The consultancy has worked with parent company Nichols for around three years, and was brought into reposition Panda in September last year. Panda drinks have only been stocked in Asda for the past three years, but are relaunching in June in Tesco, Asda, Ocado and Booths.
Robot Food says one of the main aims of the project was to make customers aware that the drinks are no longer fizzy, and are made with no added sugar and only natural colours and flavourings.
Simon Forster, Robot Food creative director, says, ‘There was a lot of positive nostalgia around the brand – people remember it from being a kid – but they wouldn’t give it to their kids as they remember it being fizzy and brightly coloured.
‘Our task was to completely reposition it as being a credible rival for things like Fruit Shoot’.
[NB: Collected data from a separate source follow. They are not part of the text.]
cesium sodium silver oxide (CsNa2AgO2) (I4/mmm, No. 139) | GGA-PBEsol | G_VRH 9.98 GPa | Hill Young's modulus E_H 27.58 GPa | elastic constant C11 60.73 GPa | elastic constant C12 28.80 GPa | elastic constant C13 26.94 GPa
BaAl2PbO6 (R-3) | SevenNet-0 (machine-learned potential) | G_VRH 39.39 GPa | Hill Young's modulus E_H 102.1 GPa | elastic constant C11 183.0 GPa | elastic constant C12 67.48 GPa | elastic constant C13 33.57 GPa | elastic constant C33 134.9 GPa
palladium cobalt platinum germanide (PdCo2PtGe2) (P3m1, No. 156) | PET-OMat-S (machine-learned potential) | G_VRH 35.40 GPa | Hill Young's modulus E_H 97.65 GPa | elastic constant C11 240.6 GPa | elastic constant C12 163.8 GPa | elastic constant C13 116.8 GPa | elastic constant C33 115.3 GPa
BaAg2PbSSe3 (Cm) | MACE-MPA-0 (machine-learned potential) | G_VRH 11.93 GPa | Hill Young's modulus E_H 32.28 GPa | Hill-averaged Poisson ratio 0.352 | aggregate compressional wave velocity V_P 2.937 km s⁻¹ | polycrystalline shear wave velocity 1.402 km s⁻¹ | elastic-constant Debye temperature T_D 154.0 K
Nb3Ta7 (C2/m) | PET-MAD-S 1.6 (machine-learned potential) | G_VRH 28.02 GPa | Hill Young's modulus E_H 78.27 GPa | Hill-averaged Poisson ratio 0.397 | aggregate compressional wave velocity V_P 3.405 km s⁻¹ | polycrystalline shear wave velocity 1.409 km s⁻¹ | elastic-constant Debye temperature T_D 180.5 K [experimental value: Nb0.3Ta0.7 (alloy, Im-3m): Debye temperature 260 K (calorimetric, low-temperature specific heat)]
potassium scandium indium bromide (KScIn2Br6) (R3, No. 146) | PET-OMat-S (machine-learned potential) | G_VRH 3.10 GPa | Hill Young's modulus E_H 8.56 GPa | elastic constant C11 18.51 GPa | elastic constant C12 13.95 GPa | elastic constant C13 9.00 GPa | elastic constant C33 11.83 GPa
Co2P (Fm-3m) | SevenNet-l3i5 (machine-learned potential) | G_VRH 68.07 GPa | Hill Young's modulus E_H 183.0 GPa | frequency of the highest optical mode at Γ in the computed cell 401.5 cm^-1 | Hill-averaged Poisson ratio 0.344 | aggregate compressional wave velocity V_P 6.344 km s⁻¹ | polycrystalline shear wave velocity 3.094 km s⁻¹
Sr4As2ClBr (P-1), P-1 order | MACE-MPA-0 (machine-learned potential) | G_VRH 16.08 GPa | Hill Young's modulus E_H 40.62 GPa | frequency of the highest optical mode at Γ in the computed cell 180.4 cm^-1 | energy per atom referenced to the P2/m atomic arrangement -0.274 meV atom⁻¹ | Hill-averaged Poisson ratio 0.263 | aggregate compressional wave velocity V_P 3.597 km s⁻¹
Ni2Ru7 intermetallic (Immm, No. 71) | PET-OMat-S (machine-learned potential) | G_VRH 141.9 GPa | Hill Young's modulus E_H 361.8 GPa | Hill-averaged Poisson ratio 0.275 | aggregate compressional wave velocity V_P 6.304 km s⁻¹ | polycrystalline shear wave velocity 3.512 km s⁻¹ | elastic-constant Debye temperature T_D 492.2 K
BiGaLaSb (C222_1, No. 20) | PET-MAD-S 1.6 (machine-learned potential) | G_VRH 26.35 GPa | Hill Young's modulus E_H 67.45 GPa | Hill-averaged Poisson ratio 0.280 | aggregate compressional wave velocity V_P 3.342 km s⁻¹ | polycrystalline shear wave velocity 1.847 km s⁻¹ | elastic-constant Debye temperature T_D 199.4 K
PtTi intermetallic (P2_13, No. 198) | PET-OMat-S (machine-learned potential) | G_VRH 16.95 GPa | Hill Young's modulus E_H 49.10 GPa | elastic constant C11 194.7 GPa | elastic constant C12 143.0 GPa | elastic constant C44 12.69 GPa | Hill-averaged Poisson ratio 0.449
As2Se2TiZr (C2/c, No. 15) | PET-OMAD-S (machine-learned potential) | G_VRH 62.25 GPa | Hill Young's modulus E_H 153.0 GPa | frequency of the highest optical mode at Γ in the computed cell 279.6 cm^-1 | energy per atom referenced to the Imm2 atomic arrangement 3.141 meV atom⁻¹ | Hill-averaged Poisson ratio 0.229 | aggregate compressional wave velocity V_P 5.182 km s⁻¹
titanium cobalt platinum silicide (Ti2CoPt2Si4) (P-3m1, No. 164) | MACE-MPA-0 (machine-learned potential) | G_VRH 45.88 GPa | Hill Young's modulus E_H 126.3 GPa | elastic constant C11 232.6 GPa | elastic constant C12 133.7 GPa | elastic constant C13 143.4 GPa | elastic constant C33 228.1 GPa
RbCuSe (P63/mmc) | GGA-PBEsol | G_VRH 23.42 GPa | Hill Young's modulus E_H 58.56 GPa | elastic constant C11 96.74 GPa | elastic constant C12 37.67 GPa | elastic constant C13 14.08 GPa
cadmium beryllium telluride (Cd3Be2Te5) (Imm2, No. 44) | PET-OMat-S (machine-learned potential) | G_VRH 19.76 GPa | Hill Young's modulus E_H 51.22 GPa | Hill-averaged Poisson ratio 0.296 | aggregate compressional wave velocity V_P 3.535 km s⁻¹ | polycrystalline shear wave velocity 1.902 km s⁻¹ | elastic-constant Debye temperature T_D 203.0 K
VRhPd6 intermetallic (P4/mmm, No. 123) | SevenNet-l3i5 (machine-learned potential) | G_VRH 57.52 GPa | Hill Young's modulus E_H 155.4 GPa | elastic constant C11 272.7 GPa | elastic constant C12 95.82 GPa | elastic constant C13 151.6 GPa | elastic constant C33 216.9 GPa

The bottles use a cream backdrop to display Melvin, who ‘interacts’ with the fruit illustrations on the packs. Black typography is used for standout, with the branding looking to give a ‘textured’ feel.
Robot Food initially researched the brand’s target market of four to eight-year-old children, finding that eight-year-olds liked a look that was ‘quite edgy and not too cute’, says Forster.
‘That’s why Melvin has quite a rebellious look – he’s not babyish, though he’s quite a young panda’, he adds.
The strapline ‘Refreshingly Fruity Fun’ has been introduced, looking to appeal to health-conscious mothers, and the Splash name has been added to distinguish the flavoured water products from the still juices in the range.
Mike Shaw, client director at Robot Food, says, ‘Melvin is much friendlier, more animated and real than the previous brand character. Active and fun-loving, he interacts directly with the fruit on pack. Around him, we created credible messaging and honest claims in an approachable tone of voice’.
Panda owner Nichols also owns Vimto, which was relaunched earlier this year with new packaging by Springetts and a ‘Vimtoad’ character created by Aardman.